### What the exercise asks
After finding the line with "r2SCAN+D3(BJ) predicts that" in the entries below, retype exactly each line from there through the line with "PBE gives CsCl-type", including that final line.

### Input material
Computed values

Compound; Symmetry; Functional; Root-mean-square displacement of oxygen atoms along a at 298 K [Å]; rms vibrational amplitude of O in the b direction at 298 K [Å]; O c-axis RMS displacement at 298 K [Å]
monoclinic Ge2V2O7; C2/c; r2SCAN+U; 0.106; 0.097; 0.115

--

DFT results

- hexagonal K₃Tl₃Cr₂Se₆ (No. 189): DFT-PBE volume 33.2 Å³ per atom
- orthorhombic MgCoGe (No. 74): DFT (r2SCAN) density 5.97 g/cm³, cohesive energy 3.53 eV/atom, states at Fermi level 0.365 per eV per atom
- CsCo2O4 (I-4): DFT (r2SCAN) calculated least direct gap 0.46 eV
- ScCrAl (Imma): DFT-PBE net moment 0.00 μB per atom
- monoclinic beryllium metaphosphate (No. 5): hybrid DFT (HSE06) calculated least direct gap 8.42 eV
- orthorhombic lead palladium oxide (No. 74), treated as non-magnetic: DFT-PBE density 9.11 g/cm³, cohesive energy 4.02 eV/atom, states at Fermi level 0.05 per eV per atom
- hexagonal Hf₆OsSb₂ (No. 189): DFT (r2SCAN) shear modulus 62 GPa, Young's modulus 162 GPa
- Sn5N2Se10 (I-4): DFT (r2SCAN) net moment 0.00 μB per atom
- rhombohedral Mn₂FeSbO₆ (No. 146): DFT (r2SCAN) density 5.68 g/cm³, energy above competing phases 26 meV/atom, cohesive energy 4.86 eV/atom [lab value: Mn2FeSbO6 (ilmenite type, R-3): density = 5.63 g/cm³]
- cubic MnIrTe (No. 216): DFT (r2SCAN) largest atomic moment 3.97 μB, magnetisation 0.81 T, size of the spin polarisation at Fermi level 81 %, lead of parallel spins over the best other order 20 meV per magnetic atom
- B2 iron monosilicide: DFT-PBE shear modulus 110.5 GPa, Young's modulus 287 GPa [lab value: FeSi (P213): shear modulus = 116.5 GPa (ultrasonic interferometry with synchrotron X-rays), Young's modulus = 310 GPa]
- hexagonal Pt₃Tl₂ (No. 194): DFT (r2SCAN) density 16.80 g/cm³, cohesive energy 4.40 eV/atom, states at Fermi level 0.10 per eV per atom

---

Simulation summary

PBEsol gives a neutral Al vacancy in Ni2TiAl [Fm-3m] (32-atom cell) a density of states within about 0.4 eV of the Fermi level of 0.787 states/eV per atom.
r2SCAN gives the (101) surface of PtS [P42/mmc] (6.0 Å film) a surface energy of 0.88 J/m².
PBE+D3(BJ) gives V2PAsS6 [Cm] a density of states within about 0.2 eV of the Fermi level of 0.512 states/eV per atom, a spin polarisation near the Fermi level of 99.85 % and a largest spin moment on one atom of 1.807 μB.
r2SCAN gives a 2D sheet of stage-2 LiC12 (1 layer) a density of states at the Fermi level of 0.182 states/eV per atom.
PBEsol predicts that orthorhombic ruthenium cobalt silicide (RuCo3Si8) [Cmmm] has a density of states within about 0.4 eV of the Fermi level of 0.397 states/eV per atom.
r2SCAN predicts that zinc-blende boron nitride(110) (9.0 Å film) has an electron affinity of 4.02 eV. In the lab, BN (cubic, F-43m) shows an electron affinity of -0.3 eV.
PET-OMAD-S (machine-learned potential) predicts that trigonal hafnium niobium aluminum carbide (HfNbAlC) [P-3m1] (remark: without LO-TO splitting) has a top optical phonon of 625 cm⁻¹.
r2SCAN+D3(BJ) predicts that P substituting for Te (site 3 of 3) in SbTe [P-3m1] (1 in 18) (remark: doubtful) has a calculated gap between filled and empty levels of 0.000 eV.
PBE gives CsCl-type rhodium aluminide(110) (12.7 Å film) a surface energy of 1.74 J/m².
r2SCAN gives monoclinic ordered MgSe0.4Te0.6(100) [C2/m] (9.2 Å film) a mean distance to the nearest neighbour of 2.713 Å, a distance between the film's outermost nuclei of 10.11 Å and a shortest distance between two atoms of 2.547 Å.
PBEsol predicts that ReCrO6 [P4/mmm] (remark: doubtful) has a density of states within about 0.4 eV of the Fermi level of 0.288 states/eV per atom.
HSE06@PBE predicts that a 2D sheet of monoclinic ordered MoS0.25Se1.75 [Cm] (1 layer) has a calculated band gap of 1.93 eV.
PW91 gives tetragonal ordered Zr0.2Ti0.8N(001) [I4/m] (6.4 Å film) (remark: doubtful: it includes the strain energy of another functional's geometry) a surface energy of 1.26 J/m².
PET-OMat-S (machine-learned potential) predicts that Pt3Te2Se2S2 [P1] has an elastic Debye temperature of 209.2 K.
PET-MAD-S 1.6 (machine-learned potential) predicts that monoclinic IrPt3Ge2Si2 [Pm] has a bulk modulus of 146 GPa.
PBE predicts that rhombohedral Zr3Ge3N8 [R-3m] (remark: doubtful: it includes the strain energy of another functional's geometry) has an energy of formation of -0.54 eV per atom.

### Solution for this exercise
r2SCAN+D3(BJ) predicts that P substituting for Te (site 3 of 3) in SbTe [P-3m1] (1 in 18) (remark: doubtful) has a calculated gap between filled and empty levels of 0.000 eV.
PBE gives CsCl-type rhodium aluminide(110) (12.7 Å film) a surface energy of 1.74 J/m².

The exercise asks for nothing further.